The establishment of the Academy of Sciences, at Paris, which met for the first time on the 22nd of December, 1666, forms one of the most memorable epochs in the history of astronomy, as well as in that of the other sciences which it embraces. It is to the taste for literary societies, which had commenced in France long before that period, that we may trace the progress of the belles lettres, the sciences, and philosophy. Bacon, who died in 1626, speaks with rapture of these societies. There were some of this description established by Père Mersenne, in 1638. But it was the great Colbert who sought out and drew together the learned in every branch of the sciences, of whom he composed our celebrated Academy. Astronomy has there been brought to great perfection. Among the most important of their discoveries, we consider the satellites of Saturn, the propagation of light, the magnitude and figure of the Earth, the application of pendulums to clocks, that of telescopes to quadrants in 1668, and that of micrometers to telescopes. All the principal points of astronomy were there discussed and established. In these are comprised, the theory of the Sun and Moon, their inequalities, diameters, and parallaxes; refraction, the obliquity of the ecliptic, and the irregularities of the satellites of Jupiter.

Huygens, Picard, the celebrated Cassini, who was invited to Paris in 1669, and La Hire, bore a principal part in these discussions.

But we owe to John Flamstead, a celebrated astronomer, and Member of the Royal Society of London, established about the same time, the largest catalogue of stars that had ever been published, which appeared in 1712. And we are indebted to Halley, who succeeded him, among other things, for the first prediction of the return of a comet, which was verified fifty-four years afterwards; that is to say, in 1759.

All discoveries in astronomy were, however, eclipsed by those of Newton; who ascertained and published, in 1687, the fundamental law of the universe, or of universal attraction, by which all the phenomena of nature were explained: the motions of the planets, the inequalities of the Moon, the spheroidical figure of the Earth, the return of comets, the flux and reflux of the tides; and even the cause of the precession of the equinoxes, which was one of the most obscure and complicated of these phenomena.

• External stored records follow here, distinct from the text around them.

CaSiTeO6 in #149, temperature: 300 K by r2SCAN → κ_L along a in a single 100 nm grain 11 W/m-K, b-axis lattice thermal conductivity of a single 100 nm grain 11 W/m-K, phonon thermal conductivity in the c direction inside one 100 nm grain 4.1 W/m-K
ZnNiFe4O8 in #160, temperature: 600 K by r2SCAN+U → κ_L along a in a single 100 nm grain 5.5 W/m-K, b-axis lattice thermal conductivity of a single 100 nm grain 5.5 W/m-K, phonon thermal conductivity in the c direction inside one 100 nm grain 5.1 W/m-K
VO2 in I4/m, at 300 K by r2SCAN+U → κ_L along a in a single 100 nm grain 4.1 W/m-K, b-axis lattice thermal conductivity of a single 100 nm grain 4.1 W/m-K, phonon thermal conductivity in the c direction inside one 100 nm grain 13 W/m-K
GaAl2Te3 in #12, temperature: 600 K by r2SCAN+rVV10 → κ_L along a in a single 100 nm grain 0.62 W/m-K, b-axis lattice thermal conductivity of a single 100 nm grain 3.8 W/m-K, phonon thermal conductivity in the c direction inside one 100 nm grain 0.86 W/m-K
La3AuGeSe7 in P63, at 300 K by r2SCAN+rVV10 → κ_L along a in a single 100 nm grain 0.85 W/m-K, b-axis lattice thermal conductivity of a single 100 nm grain 0.85 W/m-K, phonon thermal conductivity in the c direction inside one 100 nm grain 1.4 W/m-K
Mg3CdO4 in Pmmm, at 600 K by r2SCAN → κ_L along a in a single 100 nm grain 4.2 W/m-K, b-axis lattice thermal conductivity of a single 100 nm grain 3.0 W/m-K, phonon thermal conductivity in the c direction inside one 100 nm grain 2.4 W/m-K
Ba4NdMn3O12 in R-3m, at 300 K by r2SCAN+U (remark: metallic, and in good metals electrons carry most of the heat; the lattice part leaves out scattering by electrons, so may be too high) → κ_L along a in a single 100 nm grain 1.1 W/m-K, b-axis lattice thermal conductivity of a single 100 nm grain 1.1 W/m-K, phonon thermal conductivity in the c direction inside one 100 nm grain 1.3 W/m-K
ilmenite NaBiO3 in #148, temperature: 300 K by r2SCAN → κ_L along a in a single 100 nm grain 4.3 W/m-K, b-axis lattice thermal conductivity of a single 100 nm grain 4.3 W/m-K, phonon thermal conductivity in the c direction inside one 100 nm grain 1.6 W/m-K
pyrophanite (MnTiO3) in R-3, at 600 K by r2SCAN+U → κ_L along a in a single 100 nm grain 3.6 W/m-K, b-axis lattice thermal conductivity of a single 100 nm grain 3.6 W/m-K, phonon thermal conductivity in the c direction inside one 100 nm grain 2.9 W/m-K
NaCrF4 in #14, temperature: 300 K by r2SCAN+U → κ_L along a in a single 100 nm grain 1.2 W/m-K, b-axis lattice thermal conductivity of a single 100 nm grain 1.8 W/m-K, phonon thermal conductivity in the c direction inside one 100 nm grain 2.5 W/m-K
Ca5Al2Sb6 in #55, temperature: 600 K by r2SCAN+rVV10 → κ_L along a in a single 100 nm grain 0.68 W/m-K, b-axis lattice thermal conductivity of a single 100 nm grain 0.71 W/m-K, phonon thermal conductivity in the c direction inside one 100 nm grain 1.1 W/m-K
BaAlGeF in #129, temperature: 600 K by r2SCAN → κ_L along a in a single 100 nm grain 2.8 W/m-K, b-axis lattice thermal conductivity of a single 100 nm grain 2.8 W/m-K, phonon thermal conductivity in the c direction inside one 100 nm grain 0.98 W/m-K
Sr5Bi2O2 in #123, temperature: 300 K by r2SCAN+rVV10 → κ_L along a in a single 100 nm grain 2.2 W/m-K, b-axis lattice thermal conductivity of a single 100 nm grain 2.2 W/m-K, phonon thermal conductivity in the c direction inside one 100 nm grain 1.6 W/m-K
o'-P2O5 in #62, temperature: 600 K by r2SCAN+rVV10 → κ_L along a in a single 100 nm grain 1.8 W/m-K, b-axis lattice thermal conductivity of a single 100 nm grain 6.4 W/m-K, phonon thermal conductivity in the c direction inside one 100 nm grain 2.6 W/m-K
RbPt2S3 in #166, temperature: 600 K by r2SCAN → κ_L along a in a single 100 nm grain 1.5 W/m-K, b-axis lattice thermal conductivity of a single 100 nm grain 1.5 W/m-K, phonon thermal conductivity in the c direction inside one 100 nm grain 0.24 W/m-K
CsHgAsS3 in #14, temperature: 300 K by r2SCAN+rVV10 → κ_L along a in a single 100 nm grain 0.32 W/m-K, b-axis lattice thermal conductivity of a single 100 nm grain 0.47 W/m-K, phonon thermal conductivity in the c direction inside one 100 nm grain 0.41 W/m-K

First-principles data

## ordered Ta0.5Nb1.5Mo [No. 164]
PET-OMat-S (machine-learned potential) results
volume per atom: 17.4 A^3/atom

## HfSnSi2O8 [No. 119], Al-for-Si substitution (site 2 of 2), 1 in 6
PBEsol results
remark: doubtful
energy of substitution: 2.85 eV

## Cu3Au-type TiPt3, (111) surface, 9.0 Å film
PBEsol results
surface energy: 2.02 J/m^2

## LuBa2Cu3O6 [No. 123]
PBEsol results
ΔHf: -1.94 eV per atom

## ordered AlP0.5As0.5 [No. 31], (100) surface, 7.9 Å film
LDA results
EA: 4.58 eV

## ordered TiNCl0.75Br0.25 [No. 42]
PBE0 results
theoretical minimum vertical band gap: 2.326 eV

## CuSnO2 [No. 99], 2D slab, 2 layers
PBE+D3(BJ) results
cleavage energy Ecl: 0.38 J/m^2

## TaNbO5 [No. 11], neutral Ta-on-Nb antisite defect, 28-atom cell, from the pure elements
MACE-MPA-0 (machine-learned potential) results
remark: doubtful
ΔEf: -1.14 eV

## CdZn5Se5Te [No. 8]
HSE06 results
theoretical widest DOS gap near the Fermi level EF: 1.902 eV
theoretical energy of the lowest unoccupied state relative to the highest occupied state: 1.902 eV

## WC-type NbN, (11-20) surface, 7.3 Å film
LDA results
vacuum work function: 4.32 eV
experiment: NbN (phase not stated): work function 3.92 eV

## Pb3Cd2Se5 [No. 12]
HSEsol results
theoretical band-gap energy: 0.98 eV

## BPC2 [No. 17], (110) surface, 5.7 Å film
HSE06@PBE results
theoretical minimum vertical band gap: 0.545 eV

## Ga3PSb2 [No. 156], neutral P-on-Ga antisite defect (site 1 of 6), 36-atom cell, from the pure elements
MACE-MPA-0 (machine-learned potential) results
ΔEf: 1.22 eV

## SrSnN2 [No. 129], Bi-for-Sn substitution, 1 in 8
PBEsol results
remark: doubtful: it includes the strain energy of another functional's geometry
energy of substitution: 2.22 eV

## MgAu2TiGe2 [R3m], (11-20) surface, 6.4 Å film
RPBE results
ionization potential: 4.26 eV

## MnSbSe2I [No. 12], Sn-for-Sb substitution, 16.7% Sn
HSE06 results
net spin magnetic moment per cell: 29 μ_B

## MoRu [No. 221], (110) surface, 13.2 Å film
PBE results
vacuum work function: 4.70 eV

## Ta3V3B4 [No. 10], neutral vacancy on the vanadium sublattice (6-fold site), 30-atom cell
r²SCAN results
average outward displacement of the defect's nearest neighbors: 0.079 angstrom
largest displacement of a host atom: 0.106 angstrom

## NiAgCu2 [No. 11], (010) surface, 7.9 Å film
PBE results
remark: doubtful: it includes the strain energy of another functional's geometry
surface energy: 1.55 J/m^2

## LiI [Fm-3m], (001) surface, 5.9 Å film
LDA results
EA: 2.19 eV
experiment: LiI (Fm-3m): electron affinity 1.4 eV

## Rb2SbCl6 [No. 225], (111) surface, 11.7 Å film
PBEsol results
vacuum work function: 5.25 eV

## ordered PtGe0.5Si0.5 [No. 26], (010) surface, 12.2 Å film
PET-MAD-S 1.6 (machine-learned potential) results
surface energy: 1.78 J/m^2

## Mg2Ir5CoB2 [No. 127]
PBEsol results
magnetic moment per atom: 0.25 Bohr magnetons per atom

## ordered Cd0.5Hg0.5Br2 [No. 115], under +2% of biaxial strain in the (001) plane
r²SCAN results
theoretical widest DOS gap near the Fermi level EF: 2.047 eV
theoretical energy of the lowest unoccupied state relative to the highest occupied state: 2.047 eV

## PdNi [R-3m], (10-10) surface, 3.8 Å film
MEAM (force field) results
surface energy: 1.49 J/m^2

## Zn7S4Se2Te [R3m]
r²SCAN results
unit-cell parameter a: 3.942 angstrom
c-axis length: 67.64 angstrom

## ordered Ga0.8Al0.2As [No. 160], (11-20) surface, 4.1 Å film
optB88-vdW results
remark: doubtful: it includes the strain energy of another functional's geometry
surface energy: 0.62 J/m^2

## Na2SO4-V, (001) surface, 6.2 Å film
PET-OMat-S (machine-learned potential) results
surface energy: 0.31 J/m^2

## AgCu5Sn2 [No. 25], neutral vacancy on the Cu sublattice (site 3 of 3), 32-atom cell, from the pure elements
r²SCAN results
ΔEf: 0.09 eV

## ZrTaS2Se2 [No. 6]
rev-vdW-DF2 results
volume per atom: 21.9 A^3/atom

## Ga2TeSe [R3m], sheet, 2 layers
r²SCAN results
remark: doubtful
ionization potential: 5.03 eV

## CsCl-type MgSc
r²SCAN results
unit-cell parameter a: 3.598 angstrom
experiment: a = 3.597 Å (CsCl type, stoichiometric composition)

compound & case & theory & remark & thermochemical onset at 0 K [eV] \\
\hline
the gas-phase dissociative electron attachment e⁻ + GeCl3(OiPr) → GeCl3⁻ + OiPr & - & B2GP-PLYP-D3(BJ)//ωB97X-D3(BJ) & not checked against measurements & 0.02 \\
the gas-phase dissociative ionization e⁻ + GaCl3(AsH3) → GaCl3 + AsH3⁺ + 2 e⁻ & - & r2SCAN-D4//ωB97X-D3(BJ) & not checked against measurements & 10.28 \\
gas-phase ion-pair formation e⁻ + TiCp2 → TiCp⁺ + Cp⁻ + e⁻ & - & ωB97M-V//ωB97X-D3(BJ) & not checked against measurements & 8.50 \\
the gas-phase dissociative electron attachment e⁻ + CF3OCHF2 → CF3OCHF⁻ (rearranged) + F & parent molecule: difluoromethyl trifluoromethyl ether & B2GP-PLYP-D3(BJ)//ωB97X-D3(BJ) & not checked against measurements & 1.88 \\
ion-pair production in the gas phase (e + Nb(NH$_{2}$)$_{3}$ → Nb(NH$_{2}$)$_{2}$⁺ + NH$_{2}$⁻ + e) & - & B2GP-PLYP-D3(BJ)//ωB97X-D3(BJ) & not checked against measurements & 9.56 \\
the gas-phase ion-pair formation e⁻ + Ir(acac) → Ir⁺ + acac⁻ + e⁻ & acac: acetylacetonato & r2SCAN-D4//ωB97X-D3(BJ) & not checked against measurements; includes a large, rough spin-orbit shift; a ground state's spin is unsure & 9.57 \\
dissociative ionization of gaseous WFCl$_{2}$ into WCl$_{2}$ + F⁺ + 2 e⁻ by electron impact & - & PBE0-D3(BJ)//ωB97X-D3(BJ) & not checked against measurements; a ground state's spin is unsure & 23.05 \\
dissociative ionization of gaseous GaHI$_{2}$ into GaHI + I⁺ + 2 e⁻ by electron impact & - & ωB97M-V//ωB97X-D3(BJ) & not checked against measurements & 13.26 \\
gas-phase DEA reaction AsH(OH) + e⁻ → As(OH)⁻ + H & - & r2SCAN-D4//ωB97X-D3(BJ) & not checked against measurements & 2.05 \\
gas-phase ion-pair formation e⁻ + Mo(NtBu)H2 → Mo(NtBu)H⁺ + H⁻ + e⁻ & - & B2GP-PLYP-D3(BJ)//ωB97X-D3(BJ) & not checked against measurements; spin-contaminated & 8.75 \\
gas-phase dissociative electron attachment e⁻ + CoCp(C2H4) → CoCp⁻ + C2H4 & - & r2SCAN-D4//ωB97X-D3(BJ) & not checked against measurements; a structure keeps a stray imaginary mode & 1.22 \\
gas-phase ion-pair formation e⁻ + BCl2(dmae) → BCl(dmae)⁺ + Cl⁻ + e⁻ & dmae: 2-dimethylaminoethoxo & ωB97M-V//ωB97X-D3(BJ) & not checked against measurements & 5.84 \\
gas-phase dissociative ionization e⁻ + TiCpF2 → TiF2⁺ + Cp + 2 e⁻ & - & r2SCAN-D4//ωB97X-D3(BJ) & not checked against measurements & 11.98 \\
gas-phase dissociative ionization e⁻ + c-C3F6O → C3F5O (SMILES FC(F)(F)[C]1OC1(F)F) + F⁺ + 2 e⁻ & parent molecule: hexafluoropropylene oxide & PBE0-D3(BJ)//ωB97X-D3(BJ) & - & 22.35 \\
the gas-phase ion-pair formation e⁻ + GeMe2(OMe) → GeMe(OMe)⁺ + CH3⁻ + e⁻ & - & r2SCAN-D4//ωB97X-D3(BJ) & not checked against measurements & 9.72 \\
the gas-phase dissociative electron attachment e⁻ + Si(CF3)Cl3 → Si(CF3)Cl2 + Cl⁻ & - & CCSD(T)//ωB97X-D3(BJ) & not checked against measurements & 1.23 \\
gas-phase DI process e⁻ + RuH$_{2}$(PF$_{3}$)$_{3}$ → RuH$_{2}$(PF$_{3}$)$_{2}$⁺ + PF$_{3}$ + 2e⁻ accompanied by isomerization of the fragment ion & - & B2GP-PLYP-D3(BJ)//ωB97X-D3(BJ) & not checked against measurements & 10.40 \\
gas-phase dissociative electron attachment e⁻ + GaH(OMe)2 → GaH(OMe)⁻ + OCH3 & - & B2GP-PLYP-D3(BJ)//ωB97X-D3(BJ) & not checked against measurements & 2.50 \\
the gas-phase dissociative electron attachment e⁻ + Ru(EtCp)Me → Ru(EtCp)⁻ + CH3 & - & B2GP-PLYP-D3(BJ)//ωB97X-D3(BJ) & not checked against measurements; a ground state's spin is unsure & 2.52 \\
the gas-phase ion-pair formation e⁻ + (SiMe2OMe)2O → CH3Si(O)(CH3)OSi(CH3)2OCH3⁺ (rearranged) + CH3⁻ + e⁻ & parent molecule: 1,3-dimethoxytetramethyldisiloxane & r2SCAN-D4//ωB97X-D3(BJ) & not checked against measurements & 8.75 \\
gas-phase dissociative electron attachment e⁻ + GeMe2Cl2 → GeMe2Cl + Cl⁻ & - & ωB97M-V//ωB97X-D3(BJ) & not checked against measurements & 0.69 \\
the gas-phase dissociative ionization e⁻ + HfF2(NH3) → HfF2⁺ + NH3 + 2 e⁻ & - & ωB97M-V//ωB97X-D3(BJ) & not checked against measurements; the spin-orbit correction may lower a closed shell slightly too much & 8.63 \\
gas-phase dissociative ionization e⁻ + Rh(CNMe) → Rh⁺ + CNMe + 2 e⁻ & CNMe: methyl isocyanide & ωB97M-V//ωB97X-D3(BJ) & not checked against measurements; unsure, as CCSD(T) disagrees; an atom's spin-orbit lowering may be too small & 9.22 \\
dissociative ionization of gaseous SnH$_{2}$F into SnHF + H⁺ + 2 e⁻ by electron impact & - & ωB97M-V//ωB97X-D3(BJ) & not checked against measurements & 14.98 \\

But since Newton's time, every branch of astronomy has been brought to still greater perfection. The figure of the Earth, the inequalities of the Moon, of the planets, and the satellites of Jupiter, the small motions of the stars, the return of the comet in 1759, and the real distances of the planets from the Sun and the Earth, have been correctly ascertained; to which we may add, the discovery of five new planets, whose existence was not even suspected. All these subjects will be explained in the little volume which I now offer to my fair readers. May they be induced by its perusal, to seek, in a more extensive work, for a further knowledge of the sublime spectacle of the universe.